Emerson Electric slides in 2026; Jefferies flags dip-buy on automation upside
Emerson Electric is being pitched as a dip-buy for 2026 after Jefferies upgraded EMR to Buy and lifted its target to $175 from $160. Jefferies argues an industrial-automation upswing could unlock more durable earnings, even as EMR shares lag the year-to-date. The CNBC-derived note suggests a clear path to upside if the automation cycle gains traction.
Key Takeaways
- Jefferies upgrades EMR to Buy with a $175 target, implying ~42% upside from the recent close.

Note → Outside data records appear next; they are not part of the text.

Estimates, from a fitted model

# ML-estimated formation enthalpy [eV/atom]; ML-estimated characteristic Debye temperature [K]
AlFe$_{7}$, -0.08, 433
AgClH$_{2}$O, -0.8, 197
P$_{2}$S$_{5}$, -0.24, 210
ErLuO3 (Pnma), -3.9, 398
IrOs$_{3}$, -0.04, 451
EuNa$_{2}$S$_{2}$, -1.8, 290
Al$_{6}$Mg$_{3}$O$_{22}$Ta$_{4}$, -3.3, 547
Cu$_{3}$Mn$_{5}$, -0.01, 387
PrZr$_{2}$, -0.07, 201
Cu$_{3}$NPd$_{0.07}$Ni$_{0.105}$, 0.16, 309
BClO, -1.9, 243
Cd$_{2}$O, -0.73, 205
CaHgSe$_{2}$, -1.2, 185
CMo, -0.19, 756
VCo, -0.18, 415
LuSe$_{5}$, -0.8, 162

A Nb-on-Ti substitution (Nb_{Ti}) in Ra3SrTi4O12 (I4mm) was studied in an ML model of the study of a defect (r2SCAN, against HSE06's band edges, with one trapped carrier's self-interaction removed) (remark: further charges may be stable), where its defect's formation energy in mid-gap, under the growth that favours it equals -0.75 eV.

Interstitial O (O_{i}) in Cu2HgSiTe2Se2 (C2) was studied in an ML model of the study of a defect (r2SCAN+rVV10, against HSE06's band edges) (remark: further charges may be stable), where its defect's formation energy in mid-gap, under the growth that favours it equals 2.63 eV.

Within ML-r2SCAN+rVV10 with HSE06 band edges, a Si-on-Ga substitution (Si_{Ga}) in Ga4AlSb5 (R3m) (at the allowed chemical potentials that minimize its formation energy) (remark: further charges may be stable) is found to have a formation energy with Fermi level in mid gap of 0.74 eV.

Within an ML model of the study of a defect (r2SCAN, against HSE06's band edges), an Ir-on-vanadium substitution (Ir_{V}) in YVO4 (I4_1/a) (remark: further charges may be stable) is found to have a defect's formation energy in mid-gap, under the growth that favours it of 1.89 eV.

- EMR is focused on five growth verticals within industrial automation: power generation, LNG, aerospace/defense, semi-hermetic compressors, and life sciences.
- A 1.7 GW AI data-center on-site generation deal was announced earlier this year.
- Q1 order growth rose 9% year over year, with potential to beat the 4% FY26 organic sales growth guide.
- EMR has delivered ~800 basis points of margin improvement over the last decade; shares are down about 7% in 2026.
People Involved
- Stephen Volkmann Jefferies Analyst
Entities Involved
- Emerson Electric Co. (EMR) Industrial equipment and automation company
- Jefferies LLC Investment bank
MarketMoodz Analysis
Investors are being pitched a dip-buy in EMR on the expectation that the automation cycle will provide more predictable earnings than energy cycles. If the five-vertical growth thesis translates into sustained order momentum and margin expansion, EMR could justify a higher multiple even as rates weigh on risk assets.
Historically, Emerson has shifted its mix toward automation and high-margin process solutions, delivering about 800 bps of margin expansion over the last decade. The stock’s 7% YTD decline creates an entry point if the demand environment for industrial automation strengthens and capex cycles reaccelerate in manufacturing and energy infrastructure.
Watch for: (1) confirmation of above-guide order trends and any acceleration in organic sales, (2) durable margin expansion, (3) progress on the 1.7 GW data-center deal and other automation wins, and (4) shifts in the macro landscape that could alter rate sensitivity and project funding.